The Heritage Highway intersects with the historic Oregon Trail near Fairbury, where splendid fall foliage is found at McNish Park or encircling the elegant cottonwood-lined Jefferson County Courthouse. Few other places in the state are as connected with frontier lore as Rock Creek Station State Historical Park, about eight miles southeast of the city. The site, where wagon ruts are still visible, was a stopover for Pony Express riders and stagecoaches, and it is where Wild Bill Hickok began his gunfighting career in 1861 by killing former station owner David McCanles.

Travelers on the Heritage Highway can take a few pieces of history home with them in the form of local antiques during the Trail of Treasures, a 300-mile-long garage sale stretching along the byway from Brownville to McCook. Fairbury resident Julie Katz was instrumental in creating the event, Oct. 3-5, now in its  14th year with hundreds of participating sellers.

Antiques hunters can find about anything they’d hope to find, Katz said. Her friend Tammy Cleary turned her Fairbury basement into a 1950s diner – complete with functioning shake machine, soda glasses, restaurant booth and even a phone booth – entirely with things she bought on the Trail of Treasures. “By the time she was done, she could fix soda pops and chocolate malts for her grandchildren,” Katz said.

Perhaps the byway’s most picturesque scene is St. Paul’s Lutheran Church in Gilead. Set on a rolling hillside along the road, the white church with round windows and a pleasantly pointy steeple could be the prototype for all prairie houses of worship. The St. Paul’s congregation moved to this building, previously a Catholic church, after a 1996 tornado destroyed their old Lutheran church.

The byway passes south of Hebron at the intersection of Highway 81. Humidity begins to subside as the highway continues into more arid country. Once a hub of the Chicago, Rock Island and Pacific Railroad, trains are easy to find in Deshler. Spring Creek Model Trains, a downtown store dedicated to the toys, and the Wheelhouse Restaurant, with a steam locomotive protruding toward the highway, delight rail fans.

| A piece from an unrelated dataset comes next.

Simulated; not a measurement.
{"material": "Pm-3m MgAu(111) on Cmcm La₃TaO₇(110)", "family": "metals on semiconductors and insulators", "design": {"substrate": "La3TaO7", "film": "MgAu", "fit": 1}, "method": "One abrupt interface between two stoichiometric slabs in vacuum, at 0 K, with the film strained to the substrate. Indices are on the axes of each space group's standard setting. Each crystal was relaxed beforehand in r²SCAN+rVV10 in VASP. The learned potential PET-MAD ranked its faces and endings, and with D3 chose the arrangement, and but for magnetic metals and some other magnets set the film's thinning and inner displacements and each slab's far face, which DFT holds as they are. r²SCAN+rVV10 in our DFT code (PAW, 480 eV, dipole correction) relaxed up to 6 Å on each side of the interface, and the same atoms of each slab alone, for up to three pairs of endings. The values are those of the pair with the highest work of separation less the cost of its two cuts, which is the potential's less what the bare slabs gain in DFT. Band edges are those of the unstrained bulk crystals in HSE06, plus any spin–orbit shift from r²SCAN in VASP, lined up by the atoms' potentials in each slab's middle, and followed to the interface along any field there.", "check_against_measurements": {"summary": "The barriers were compared with published measurements on 249 pairs, whatever face was measured and with a pair's two barriers related by its measured gap, and were 0.45 eV off for electrons and 0.53 for holes (root mean square), with the largest misses on wide gaps. Their differences between two substrates under one metal beat predicting none, though for electrons only narrowly without the gaps of over 5 eV, but those between two metals on one substrate didn't: they were 0.44 eV off against 0.38, though 70% of those measured at 0.2 eV or more had the right sign. The works were compared with those of 62 pairs, mostly from liquid drops on ceramics or glass and then raised by 28% (the median by which the solid metals' calculated surface energies exceed their liquids' measured surface tensions), and were 0.76 J/m² too high on average, most of all on nitrides, SiC and diamond, and their differences were worse than predicting none (1.04 against 0.54 J/m²). The dipole is unchecked. Where two metals' barriers were calculated to differ by 0.65 eV or more, the measured difference was typically a third of that, so a ranking of metals is the calculation's, and may not hold in real contacts. The 25 electron barriers that were calculated at 0.6 eV or less, with 1.5 eV or more for holes, were 0.5 eV too low on average. About a fifth of the library was added after this comparison: most of its magnets, ordered alloys and semimetals, every crystal of over 24 atoms, and those with Pr, Nd or a noble gas. Eleven electron barriers with those metals, seven of them Cr's, were then 0.77 eV off, or 0.43 without Cr on BN, which was 2.2 eV too low. Three more were stopped unfinished.", "properties": {"electron barrier": {"bar": "missed, with an error in a change of substrate of 0.63 eV, against a bar of 0.40 and 1.31 for predicting no change", "least_change_taken_as_resolved": "0.65 eV"}, "hole barrier": {"bar": "missed, with an error in a change of substrate of 0.80 eV, against a bar of 0.40 and 1.71 for predicting no change", "least_change_taken_as_resolved": "0.8 eV"}}, "failed": {"a barrier's change between two metals on one substrate": "an error of 0.44 eV, against a bar of 0.40 and 0.38 for predicting no change", "work of separation": "an error in a change of 1.04 J/m², against a bar of 0.45 and 0.54 for predicting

Sorghum, soybean and wheat fields paint the countryside in orange-tasseled hues, vibrant green leaves and waving golden textures. They’re irrigated by the Republican River, which begins to flirt with the road as it approaches Red Cloud. Among the city’s red brick-lined streets and impressive Victorian architecture, it’s impossible to ignore the influence of Webster County author Willa Cather. Tours of the Farmers and Merchants Bank, Red Cloud Opera House and Cather’s childhood home bring to life scenes immortalized in such novels as My Antonia.

Travelers marching farther into western Nebraska see the Franklin Veterans Memorial containing an M60A1 Patton main battle tank, an M113A2 armored personnel carrier and an F-80 Shooting Star fighter jet from the Korean War. Those looking overhead may spot squadrons of migrating pelicans and eagles navigating their way through the North American Central Flyway. Many roost along Nebraska’s second largest lake, the 13,250-acre Harlan County Reservoir. Bracketed by Republican City and Alma, the lake attracts avian species and anglers to its walleye, bass and catfish-rich waters.

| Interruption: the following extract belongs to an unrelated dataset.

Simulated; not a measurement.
{"material": "amorphous SiO₂/largely crystalline HfO₂ with an oxide layer of 50% Ge and 50% Lu", "family": "dipole layers between amorphous silica and largely crystalline hafnia", "design": {"dopant": "Ge", "codopant": "Lu", "share": 50}, "added_cations_1e14_per_cm2": {"Ge": 3.63, "Lu": 3.63}, "method": "Learned potentials made this structure. NEP89 quenched the two films, and PET-MAD relaxed them, and then, with every mass set to 25 u, melted the middle of the stack at 5000 K, held it at 3200 K for 4.5 ps, cooled it to 1400 K in 9 ps and then to 100 K, and relaxed it. r²SCAN at 500 eV (PAW, Γ point, dipole correction) then relaxed it for up to 12 steps, towards 0.12 eV/Å. Atoms tagged 0 stayed where the potentials put them, and those tagged 2 moved as one body. The undoped stacks' and crystalline oxides' values were calculated beforehand in the DFT code, with the same PAW files. A threshold shift is the vacuum step of a blank, which is the same stack with a layer of HfO₂, less this stack's.", "check_against_measurements": "This method missed its check: for six elements, differences between mean shifts were 0.32 V off, where 0.25 was allowed and predicting no change gives 0.44. That supports a large change's direction, and not its size. The other quantities are unchecked. No measured shift was compared for Ge. No measured shift was compared for Lu.", "limits": "There is no silicon channel, gate metal or fixed charge, and the layer was put at the interface by hand. The potentials have no explicit long-range electrostatics. PET-MAD's energies favour large dipoles more than r²SCAN's do, so it probably exaggerates differences between layers. The slab's free faces can set its gap. The melt's height is fixed by an assumed volume for each oxide, which the added thickness mostly repeats.", "note": "This is one small glass. Its step scatters from glass to glass by 0.6 to 1.2 V, depending on the layer, so only the mean of many is a prediction. A state's shares are as the DFT code divides it among the atoms, and another division would give other shares.", "zero_of_the_shifts": "The blank only adds HfO₂ to HfO₂, which should shift nothing, yet its vacuum step lies 0.26 ± 0.05 V from that of the stack with no layer, for an unknown cause. So the zero of these shifts is unsure by about that much, and those from the blank were mostly more negative than the measured ones. This layer's mean shift is negative from the blank and positive from the stack with no layer, so the calculation doesn't show which way it moves a threshold.", "threshold_shift_of_all_cells_V": {"mean": -0.124, "standard_error": 0.075, "cells": 124, "mean_from_the_stack_with_no_layer": 0.142}, "left_out_of_the_mean_because": "the gap was under 0.2 eV", "r2SCAN": {"vacuum_step_hafnia_less_silica_eV": -1.359, "slab_gap_eV": 0.04, "highest_filled_state_shares": {"O": 0.69, "Si": 0.02, "Hf": 0.02, "Ge": 0.25, "Lu": 0.02}, "lowest_empty_state_shares": {"O": 0.79, "Si": 0.02, "Hf": 0.01, "Ge": 0.15, "Lu": 0.03}, "threshold_shift_V": -0.01, "largest_force_left_eV_per_angstrom": 0.078, "dopants": {"Ge": {"effective_coordination_number": 3.83, "oxygen_bond_angstrom": 1.8, "share_of_its_oxygens_on_Si": 0.31, "share_of_its_oxygens_on_Hf": 0.69}, "Lu": {"effective_coordination_number": 4.4, "oxygen_bond_angstrom": 2.137, "share_of_its_oxygens_on_Si": 0.59, "share_of_its_oxygens_on_Hf": 0.47}}, "Si_O_Si_bridges": 40, "oxygens_on_one_Si": 16, "O_O_bonds": 0}, "structure_from_the_learned_potentials": {"cell_angstrom": [10.5, 10.5, 29.0], "elements": "O O Si O O O O Si Si O O Si O O O Si O O Si Si Si O O Si O O O Si O O Si Si O O O O O Si Si O O O Si Si O O Si O O Si O O O O O O O O O Si O Si Si O O O O Si Si O O Si Hf O O O Hf Hf O O O Hf O Hf O Hf Hf O O Hf Hf O O O O Hf O O O O Hf Hf O Hf Hf O O O O O O O O O Hf Hf Hf Hf O O O O O Hf O O Hf O O O O Hf O O O Hf Hf O O O Hf O O O O O O Ge O Lu O O Ge O Lu O O Lu O O Ge O Lu O Ge O", "tags": "1000101110101100011011011111001100111011010100010001010111100101000010001122121211112122222221222112121221121122111212221221111111121222112212211111111111111111111111", "positions_angstrom": [[10.306, 3.54, 10.125], [0.514, 7.755, 7.943], [7.578, 5.099, 5.982], [5.448, 2.96, 7.336], [8.332, 4.262, 13.975], [6.96, 9.418, 5.764], [7.136, 2.527, 12.693], [9.763, 4.979, 10.693], [2.75, 0.469, 9.464], [1.35, 4.02, 5.397], [1.211, 7.976, 12.879], [0.034, 3.964, 6.382], [1.417, 1.313, 9.874], [3.399, 9.488, 13.233], [3.249, 5.728, 5.628], [6.077, 6.374, 8.235], [7.47, 6.648, 5.408], [9.746, 6.117, 9.536], [0.877, 2.526, 10.82], [3.808, 7.034, 6.392], [7.532, 4.149, 12.563], [8.288, 4.631, 11.244], [5.039, 7.69, 5.563], [0.778, 1.577, 13.674], [0.21, 5.637, 11.805], [8.036, 9.423, 9.865], [7.351, 1.443, 10.327], [7.134, 8.993, 15.74], [6.71, 7.757, 7.668], [0.316, 5.029, 7.573], [7.913, 0.383, 9.208], [4.396, 9.909, 12.0], [4.504, 6.445, 7.766], [2.979, 3.756, 7.468], [5.383, 6.691, 17.588], [3.42, 10.293, 10.752], [0.208, 1.909, 12.149], [4.164, 3.02, 8.293], [0.439, 6.537, 13.158], [10.109, 1.831, 14.78], [4.05, 3.232, 5.145], [1.926, 5.783, 9.419], [5.555, 2.891, 5.729], [1.9, 9.127, 13.787], [9.461, 0.794, 8.576], [3.743, 1.508, 8.701], [9.966, 0.881, 7.046], [5.362, 8.644, 11.72], [0.534, 10.145, 6.734], [2.902, 4.169, 5.877], [2.411, 9.718, 8.473], [6.13, 6.264, 9.807], [6.595, 4.036, 5.217], [8.287, 9.876, 15.042], [0.008, 2.388, 6.769], [7.16, 9.602, 17.316], [7.783, 10.375, 12.366], [7.591, 7.463, 15.776], [3.486, 5.616, 11.613], [0.559, 6.25, 8.584], [9.084, 4.483, 5.816], [6.904, 1.119, 11.874], [1.488, 8.949, 7.387], [4.151, 4.029, 9.582], [8.576, 0.774, 6.236], [6.12, 1.372, 5.554], [6.996, 5.216, 7.517], [7.029, 0.372, 6.49], [2.892, 4.796, 10.363], [2.605, 8.134, 6.501], [6.599, 0.377, 8.115], [6.583, 7.89, 6.044], [9.775, 0.293, 19.822], [2.103, 2.418, 13.833], [6.557, 5.523, 23.847], [1.638, 0.275, 22.041], [4.275, 3.985, 19.824], [2.749, 9.022, 22.323], [9.953, 5.453, 16.536], [9.415, 3.773, 21.843], [7.437, 1.788, 16.338], [1.204, 5.24, 17.448], [5.338, 0.743, 12.172], [7.135, 2.0, 18.336], [4.115, 2.025, 23.812], [9.274, 0.655, 16.101], [0.163, 0.271, 23.428], [4.168, 0.275, 21.847], [9.364, 2.024, 23.803], [2.752, 2.024, 22.332], [7.999, 5.522, 22.319], [9.362, 5.527, 23.799], [6.558, 9.018, 23.848], [5.632, 3.695, 18.263], [1.306, 2.023, 23.855], [5.414, 0.269, 23.432], [4.166, 3.772, 21.848], [8.942, 0.923, 18.133], [3.191, 8.936, 17.732], [6.884, 3.77, 22.04], [3.993, 7.161, 19.355], [5.412, 7.27, 23.426], [0.455, 1.961, 20.059], [5.413, 3.771, 23.433], [8.001, 2.022, 22.325], [8.308, 5.437, 20.191], [0.649, 7.449, 17.804], [1.635, 3.773, 22.042], [5.495, 5.676, 19.86], [3.018, 5.528, 20.266], [9.413, 7.271, 21.836], [6.885, 0.271, 22.038], [0.29, 5.486, 19.46], [6.916, 4.895, 16.271], [8.59, 5.867, 15.264], [0.16, 3.772, 23.431], [4.278, 4.81, 16.593], [2.749, 5.524, 22.326], [1.305, 5.525, 23.849], [9.417, 0.276, 21.84], [2.359, 4.407, 16.057], [4.163, 7.27, 21.842], [6.558, 2.019, 23.852], [3.855, 0.046, 19.454], [8.221, 2.041, 20.224], [8.084, 9.362, 20.117], [9.614, 3.761, 19.698], [2.37, 0.79, 18.253], [0.497, 3.331, 18.081], [2.95, 3.696, 18.357], [0.153, 9.047, 19.826], [0.16, 7.272, 23.423], [3.014, 8.874, 20.255], [1.632, 7.273, 22.031], [4.115, 9.02, 23.798], [7.999, 9.021, 22.318], [6.934, 5.452, 18.396], [5.567, 0.981, 18.999], [6.883, 7.272, 22.03], [1.307, 9.019, 23.848], [9.838, 7.242, 19.601], [9.364, 9.023, 23.793], [4.113, 5.525, 23.803], [3.159, 2.065, 20.238], [0.998, 10.447, 13.774], [8.028, 7.306, 18.554], [4.207, 6.029, 15.03], [7.736, 8.747, 11.547], [0.304, 10.062, 16.852], [5.368, 6.504, 11.651], [5.393, 8.767, 19.401], [2.141, 8.566, 15.357], [1.499, 8.852, 17.116], [1.354, 5.656, 14.083], [6.659, 3.184, 15.023], [5.643, 9.124, 15.208], [3.013, 6.276, 17.733], [4.231, 7.865, 16.005], [6.178, 4.952, 12.801], [9.481, 6.84, 13.77], [1.821, 2.334, 18.845], [2.136, 3.53, 11.086], [2.908, 4.334, 13.948], [8.209, 3.786, 18.293], [7.028, 8.78, 18.831], [4.646, 3.398, 15.224]]}, "structure_after_r2SCAN": {"cell_angstrom": [10.5, 10.5, 29.0], "elements": "O O Si O O O O Si Si O O Si O O O Si O O Si Si Si O O Si O O O Si O O Si Si O O O O O Si Si O O O Si Si O O Si O O Si O O O O O O O O O Si O Si Si O O O O Si Si O O Si Hf O O O Hf Hf O O O Hf O Hf O Hf Hf O O Hf Hf O O O O Hf O O O O Hf Hf O Hf Hf O O O O O O O O O Hf Hf Hf Hf O O O O O Hf O O Hf O O O O Hf O O O Hf Hf O O O Hf O O O O O O Ge O Lu O O Ge O Lu O O Lu O O Ge O Lu O Ge O", "tags": "1000101110101100011011011111001100111011010100010001010111100101000010001122121211112122222221222112121221121122111212221221111111121222112212211111111111111111111111", "positions_angstrom": [[10.325, 3.571, 10.292], [0.514, 7.755, 7.943], [7.578, 5.099, 5.982], [5.448, 2.96, 7.336], [8.414, 4.49, 13.937], [6.96, 9.418, 5.764], [7.188, 2.756, 12.662], [9.869, 5.062, 10.789], [2.736, 0.482, 9.444], [1.35, 4.02, 5.397], [1.558, 8.056, 12.866], [0.034, 3.964, 6.382], [1.425, 1.34, 9.892], [3.754, 9.504, 13.193], [3.249, 5.728, 5.628], [6.077, 6.374, 8.235], [7.47, 6.648, 5.408], [9.81, 6.152, 9.6], [0.982, 2.575, 10.868], [3.808, 7.034, 6.392], [7.539, 4.389, 12.574], [8.352, 4.88, 11.305], [5.039, 7.69, 5.563], [1.172, 1.66, 13.734], [0.38, 5.717, 11.857], [8.009, 9.53, 9.95], [7.412, 1.587, 10.276], [7.549, 9.096, 15.729], [6.71, 7.757, 7.668], [0.316, 5.029, 7.573], [7.917, 0.458, 9.188], [4.544, 10.1, 11.899], [4.504, 6.445, 7.766], [2.979, 3.756, 7.468], [5.786, 6.692, 17.606], [3.455, 10.313, 10.734], [0.482, 1.966, 12.271], [4.164, 3.02, 8.293], [0.829, 6.6, 13.158], [10.583, 1.956, 14.904], [4.05, 3.232, 5.145], [1.963, 5.803, 9.381], [5.555, 2.891, 5.729], [2.263, 9.178, 13.81], [9.461, 0.794, 8.576], [3.743, 1.508, 8.701], [9.966, 0.881, 7.046], [5.662, 8.928, 11.542], [0.534, 10.145, 6.734], [2.902, 4.169, 5.877], [2.411, 9.718, 8.473], [6.143, 6.32, 9.818], [6.595, 4.036, 5.217], [8.726, 9.959, 15.048], [0.008, 2.388, 6.769], [7.526, 9.659, 17.312], [7.778, 10.65, 12.45], [7.946, 7.548, 15.766], [3.566, 5.694, 11.528], [0.559, 6.25, 8.584], [9.084, 4.483, 5.816], [6.941, 1.377, 11.82], [1.488, 8.949, 7.387], [4.23, 4.062, 9.55], [8.576, 0.774, 6.236], [6.12, 1.372, 5.554], [6.996, 5.216, 7.517], [7.029, 0.372, 6.49], [2.964, 4.843, 10.292], [2.605, 8.134, 6.501], [6.599, 0.377, 8.115], [6.583, 7.89, 6.044], [10.237, 0.31, 19.858], [2.531, 2.478, 13.819], [6.983, 5.547, 23.86], [2.064, 0.299, 22.054], [4.672, 4.012, 19.846], [3.175, 9.046, 22.336], [10.365, 5.468, 16.527], [9.841, 3.797, 21.856], [7.882, 1.819, 16.401], [1.584, 5.339, 17.514], [5.361, 1.003, 12.034], [7.584, 2.011, 18.406], [4.541, 2.049, 23.825], [9.72, 0.707, 16.153], [0.588, 0.295, 23.442], [4.594, 0.299, 21.86], [9.789, 2.048, 23.816], [3.178, 2.048, 22.345], [8.425, 5.546, 22.333], [9.788, 5.551, 23.812], [6.984, 9.042, 23.861], [6.048, 3.725, 18.303], [1.732, 2.047, 23.868], [5.839, 0.293, 23.445], [4.591, 3.796, 21.861], [9.373, 0.912, 18.172], [3.603, 8.975, 17.724], [7.31, 3.794, 22.054], [4.415, 7.195, 19.418], [5.838, 7.294, 23.439], [0.891, 1.997, 20.059], [5.839, 3.795, 23.446], [8.427, 2.046, 22.338], [8.735, 5.486, 20.205], [1.043, 7.473, 17.778], [2.061, 3.797, 22.055], [5.908, 5.697, 19.909], [3.419, 5.535, 20.255], [9.838, 7.295, 21.849], [7.311, 0.295, 22.051], [0.691, 5.544, 19.47], [7.302, 4.925, 16.342], [8.924, 5.934, 15.35], [0.586, 3.796, 23.444], [4.722, 4.878, 16.7], [3.175, 5.548, 22.339], [1.73, 5.549, 23.862], [9.842, 0.3, 21.854], [2.769, 4.557, 15.981], [4.589, 7.294, 21.855], [6.984, 2.043, 23.865], [4.285, 0.092, 19.48], [8.658, 2.064, 20.239], [8.539, 9.358, 20.112], [10.05, 3.784, 19.732], [2.803, 0.824, 18.261], [0.933, 3.398, 18.096], [3.402, 3.732, 18.256], [0.606, 9.063, 19.818], [0.586, 7.296, 23.436], [3.448, 8.898, 20.258], [2.058, 7.297, 22.044], [4.541, 9.044, 23.811], [8.425, 9.045, 22.331], [7.36, 5.464, 18.49], [5.99, 1.009, 19.036], [7.309, 7.296, 22.043], [1.733, 9.043, 23.861], [10.221, 7.293, 19.65], [9.79, 9.047, 23.806], [4.539, 5.549, 23.816], [3.573, 2.135, 20.223], [1.408, 10.528, 13.819], [8.433, 7.329, 18.53], [4.578, 6.109, 15.075], [7.639, 9.059, 11.631], [0.74, 10.091, 16.836], [5.359, 6.7, 11.605], [5.83, 8.781, 19.412], [2.554, 8.592, 15.345], [1.912, 8.871, 17.112], [1.917, 5.737, 13.942], [7.065, 3.182, 15.114], [6.06, 9.219, 15.157], [3.426, 6.319, 17.75], [4.684, 7.957, 16.074], [6.154, 5.153, 12.758], [9.978, 6.901, 13.964], [2.247, 2.372, 18.826], [2.244, 3.577, 11.032], [3.467, 4.338, 13.9], [8.633, 3.808, 18.342], [7.46, 8.812, 18.825], [5.046, 3.468, 15.29]]}, "run_times": ["melt and quench of 2 cells with the learned potential PET-MAD, 64 runs (166 atoms): 2,081 to 5,269 s each on 4 vCPUs (AMD EPYC, Intel Xeon).", "r²SCAN relaxation, 128 runs (166 atoms): 111 to 739 s each on 16 vCPUs (AMD EPYC, Intel Xeon).", "HSE06 single point, 4 runs (166 atoms): 415 to 2,049 s each on 16 vCPUs (AMD EPYC, Intel Xeon)."]}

The Heritage Highway tour ends in Edison, a village not named for the famous inventor but the founding postmaster's son, Eddie Rohr. Here, golden-leaved cottonwoods curve beneath the towering Furnas County co-op elevators storing the grains of the recent harvest to feed the nation.

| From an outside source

[9.32, 0.0, 7.82], [0.73, 2.65, 9.19], [-2.73, 6.12, 9.18], [1.99, 7.37, 9.19], [4.66, 2.69, 9.43], [0.0, 5.38, 9.78], [3.88, 5.35, 10.18], [7.36, 2.03, 10.18], [2.74, 0.69, 10.18], [1.09, 2.0, 11.4], [2.38, 8.01, 11.4], [-3.47, 6.12, 11.4], [7.32, 2.97, 11.4], [3.09, 4.85, 11.4], [3.57, 0.25, 11.4], [1.67, 5.43, 11.41], [-0.88, 6.8, 11.41], [-0.79, 3.91, 11.41], [4.92, 1.0, 11.35], [6.0, 3.76, 11.35], [3.06, 3.31, 11.35], [-4.66, 8.07, 11.42], [2.78, 0.69, 12.64], [3.87, 5.31, 12.64], [7.33, 2.06, 12.64], [0.0, 5.38, 13.11], [4.66, 2.69, 13.12], [1.88, 7.38, 13.59], [0.79, 2.76, 13.59], [-2.67, 6.01, 13.59], [3.57, 6.06, 14.83], [2.28, 0.06, 14.83], [8.13, 1.95, 14.83], [-2.66, 5.1, 14.83], [1.58, 3.22, 14.83], [1.09, 7.83, 14.83], [2.99, 2.63, 14.83], [5.54, 1.28, 14.83], [5.44, 4.16, 14.83], [-0.27, 7.09, 14.83], [-1.34, 4.3, 14.83], [1.61, 4.76, 14.83], [0.0, 0.0, 14.83], [0.79, 2.76, 16.07], [-2.67, 6.01, 16.07], [1.88, 7.38, 16.07], [4.66, 2.69, 16.54], [0.0, 5.38, 16.55], [3.87, 5.31, 17.02], [7.33, 2.06, 17.02], [2.78, 0.69, 17.02], [1.09, 2.01, 18.26], [2.38, 8.01, 18.26], [-3.47, 6.12, 18.26], [7.32, 2.97, 18.26], [3.08, 4.85, 18.26], [3.57, 0.24, 18.26], [1.67, 5.44, 18.26], [-0.88, 6.79, 18.26], [-0.78, 3.91, 18.26], [4.93, 0.98, 18.26], [6.0, 3.77, 18.26], [3.05, 3.31, 18.26], [0.0, 0.0, 18.26], [2.78, 0.69, 19.5], [3.87, 5.31, 19.5], [7.33, 2.06, 19.5], [0.0, 5.38, 19.97], [4.66, 2.69, 19.98], [1.88, 7.38, 20.45], [0.79, 2.76, 20.45], [-2.67, 6.01, 20.45], [3.55, 6.07, 21.67], [2.3, 0.07, 21.69], [8.11, 1.92, 21.74], [-2.66, 5.07, 21.66], [1.57, 3.22, 21.71], [1.1, 7.83, 21.71], [2.99, 2.63, 21.72], [5.51, 1.27, 21.67], [5.44, 4.15, 21.66], [-0.24, 7.06, 21.77], [-1.34, 4.28, 21.68], [1.6, 4.77, 21.71], [-4.64, 8.06, 21.68], [0.77, 2.77, 22.95], [-2.68, 6.0, 22.89], [1.98, 7.44, 22.91], [4.73, 2.72, 23.4], [-0.1, 5.32, 23.58], [3.94, 5.22, 23.85], [7.11, 2.11, 23.85], [2.52, 0.67, 23.91], [1.04, 2.09, 25.19], [2.27, 8.01, 25.15], [-3.45, 6.26, 24.92], [7.23, 2.97, 25.15], [3.09, 4.89, 25.06], [3.41, 0.22, 25.1], [1.72, 5.5, 25.04], [-1.16, 6.77, 25.13], [-0.75, 3.7, 25.16], [4.8, 0.88, 24.93], [6.01, 3.92, 25.17], [3.12, 3.4, 25.38], [9.24, 0.08, 25.14], [2.78, 0.8, 26.37], [3.91, 5.65, 26.27], [7.06, 2.01, 26.34], [4.69, 2.16, 26.87], [-0.67, 2.65, 43.84], [4.39, 6.19, 42.49], [3.66, 4.73, 42.53], [3.52, 7.56, 42.72], [-3.29, 6.28, 42.35], [-0.16, 3.02, 42.84], [3.95, 3.53, 42.46], [2.35, 7.92, 42.82], [-2.38, 7.12, 42.38], [4.12, 2.36, 42.47], [5.9, 0.26, 42.95], [-1.44, 7.84, 42.45], [4.54, 0.77, 42.03], [0.45, 3.47, 41.81], [4.92, 0.65, 40.42], [0.25, 3.39, 40.17], [-0.04, 1.81, 39.57], [-0.99, 4.41, 39.58], [1.74, 3.92, 39.51], [4.9, 0.69, 39.21], [0.24, 0.69, 39.22], [-2.09, 4.73, 39.23], [2.56, 4.73, 39.21], [-4.09, 7.68, 38.82], [6.12, 4.99, 38.83], [3.36, 5.55, 38.83], [4.9, 6.08, 38.3], [4.91, 0.7, 38.02], [4.88, 6.08, 36.62], [4.9, 0.69, 36.34], [-0.08,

Highway 136 departs the path of the Republican River veering northward to merge with Highway 34. As the byway closes amid fields in fallow and farmsteads preparing for the coming hard frosts of winter, one can imagine the words of Cather’s O Pioneers as they drive onward. “We come and go, but the land is always here. And the people who love it and understand it are the people who own it – for a little while.”

First appearing in the September/October 2017 issue of Nebraska Life, this story returns with new updates.